You need pip and virtualenv (or buildout).

Under debian based distributions:

sudo apt-get install python-pip python-virtualenv

You also need mongodb:

sudo apt-get install mongodb

And pdftotext:

sudo apt-get install xpdf-utils

And libxml2 and libxslt for lxml:

sudo apt-get install libxml2-dev libxslt-dev

Once this is done create a virtualenv, for example:

virtualenv --distribute --no-site-packages ve

Then activate it:

source ve/bin/activate

Now, install the dependencies (this can take a little bit of time):

pip install -r requirements.txt

And install the indices:

python manage.py syncdb

Usage

Scraping

To launch the scraping:

python manage.py scrape

By default this launch all the parser, if you want to only launch some parser you can specify them on the CLI:

python manage.py scrape --deputies

Available options are:

--commissions         Parse commissions
--documents           Parse documents
--written_questions   Parse written_questions
--reports             Parse reports
--deputies            Parse deputies

If you have exception, remember that you need to passe the option --traceback to a django command to have the traceback (yes ...).

Debugging

If you want to end up in ipdb (a python interactive debugger) on exception, you can use the --ipdb option.

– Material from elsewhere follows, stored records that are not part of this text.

Surrogate-model predictions

Within estimated r2SCAN+rVV10, Fm-3m BaO(100) on I-42d CuAlTe2(001) is found to have an interfacial work of separation of 0.42 J/m^2.

Within estimated r2SCAN+rVV10, a film of cubic Mo3Al2C (100) on hexagonal YCu5 (10-10) is found to have an interfacial work of separation of 3.41 J/m^2.

a film of monoclinic Ni3Sn4 (20-1) on rhombohedral PtTe (0001) was studied in estimated r2SCAN+rVV10, where its interfacial work of separation equals 1.09 J/m^2.

Within estimated r2SCAN+rVV10, a film of orthorhombic CuTe (001) on cubic LaNi2 (111) is found to have an interfacial work of separation of 1.6 J/m^2.

a film of cubic BaZrO3 (100) on cubic ZnTe (110) was studied in estimated r2SCAN+rVV10, where its interfacial work of separation equals 0.5 J/m^2.

R-3m MoB2(10-14) on P21 Te2O5(100) was studied in estimated r2SCAN+rVV10 (remark: this method failed a lab check: work of separation), where its interfacial work of separation equals 2.72 J/m^2.

Within estimated r2SCAN+rVV10, a film of cubic Pt (110) on monoclinic MgWO4 (010) (remark: this method failed a lab check: work of separation) is found to have an interfacial work of separation of 1 J/m^2.

a film of cubic YNi2 (110) on hexagonal LaSeF (0001) was studied in estimated r2SCAN+rVV10 (remark: this method failed a lab check: work of separation), where its interfacial work of separation equals 1.88 J/m^2.

Within estimated r2SCAN+rVV10, P4132 Ta3Al2C(100) on Pm-3n Cr3Si(100) is found to have an interfacial work of separation of 4.75 J/m^2.

Within estimated r2SCAN+rVV10, a film of cubic Pt (100) on tetragonal MoB (001) is found to have an interfacial work of separation of 4.84 J/m^2.

Within estimated r2SCAN+rVV10, Pm-3n V3Si(110) on Pm-3m HoMg(110) is found to have an interfacial work of separation of 3.07 J/m^2.

a film of cubic LaNi2 (100) on rhombohedral RbDyO2 (10-14) was studied in estimated r2SCAN+rVV10 (remark: this method failed a lab check: work of separation), where its interfacial work of separation equals 1.39 J/m^2.

Within estimated r2SCAN+rVV10, Al (001) bonded to Ti-terminated Ti5Si3 (10−11) (Mn5Si3 type) (remark: this method has passed no lab check, and failed one on pairs that react) is found to have an interfacial work of separation of 3.05 J/m^2.

Within estimated r2SCAN+rVV10, a film of cubic Cu (111) on orthorhombic ZrGe2 (021) is found to have an interfacial work of separation of 2.31 J/m^2.

Within estimated r2SCAN+rVV10, a film of hexagonal WN (0001) on orthorhombic LiC (101) (remark: this method failed a lab check: work of separation) is found to have an interfacial work of separation of 2.67 J/m^2.

Within estimated r2SCAN+rVV10, Fm-3m Ag(111) on Immm Li2PdO2(011) (remark: this method failed a lab check: work of separation) is found to have an interfacial work of separation of 0.84 J/m^2.

Within estimated r2SCAN+rVV10, a film of hexagonal Os (0001) on cubic VIr3 (100) is found to have an interfacial work of separation of 6.3 J/m^2.

a film of tetragonal CuAl2 (110) on tetragonal MoSi2 (101) was studied in estimated r2SCAN+rVV10, where its interfacial work of separation equals 2.96 J/m^2.

Within estimated r2SCAN+rVV10, a film of SnSe (100) (Pnma) on cubic RbHgF3 (110) is found to have an interfacial work of separation of 0.6 J/m^2.

Within estimated r2SCAN+rVV10, a film of rhombohedral Bi (0001) on cubic ZrRh3 (100) is found to have an interfacial work of separation of 2.41 J/m^2.

Pm-3m LaSn3(111) on Cmcm TiSi2(010) was studied in estimated r2SCAN+rVV10, where its interfacial work of separation equals 2.15 J/m^2.

Within estimated r2SCAN+rVV10, a film of cubic Nb3Sn (100) on cubic AlP (110) (remark: this method failed a lab check: work of separation) is found to have an interfacial work of separation of 2.2 J/m^2.

Within estimated r2SCAN+rVV10, P4/mmm CoPt(001) on Fm-3m Cs2PbCl6(100) (remark: this method failed a lab check: work of separation) is found to have an interfacial work of separation of 0.56 J/m^2.

a film of tetragonal Pd4Se (001) on tetragonal WSi2 (001) was studied in estimated r2SCAN+rVV10, where its interfacial work of separation equals 4.5 J/m^2.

python manage.py scrape --ipdb

Dump

But aware that by default the parser store every page he has encountered in the folder dump but re-download it (for a maximum number of 2 more times) if it has problems with it. If you want to reset the cache simply run:

rm dump/*

Server

To launch the dev server:

python manage.py runserver

Public instance

http://www.dierentheater.be

Licence

agplv3+ for code and ODbL for data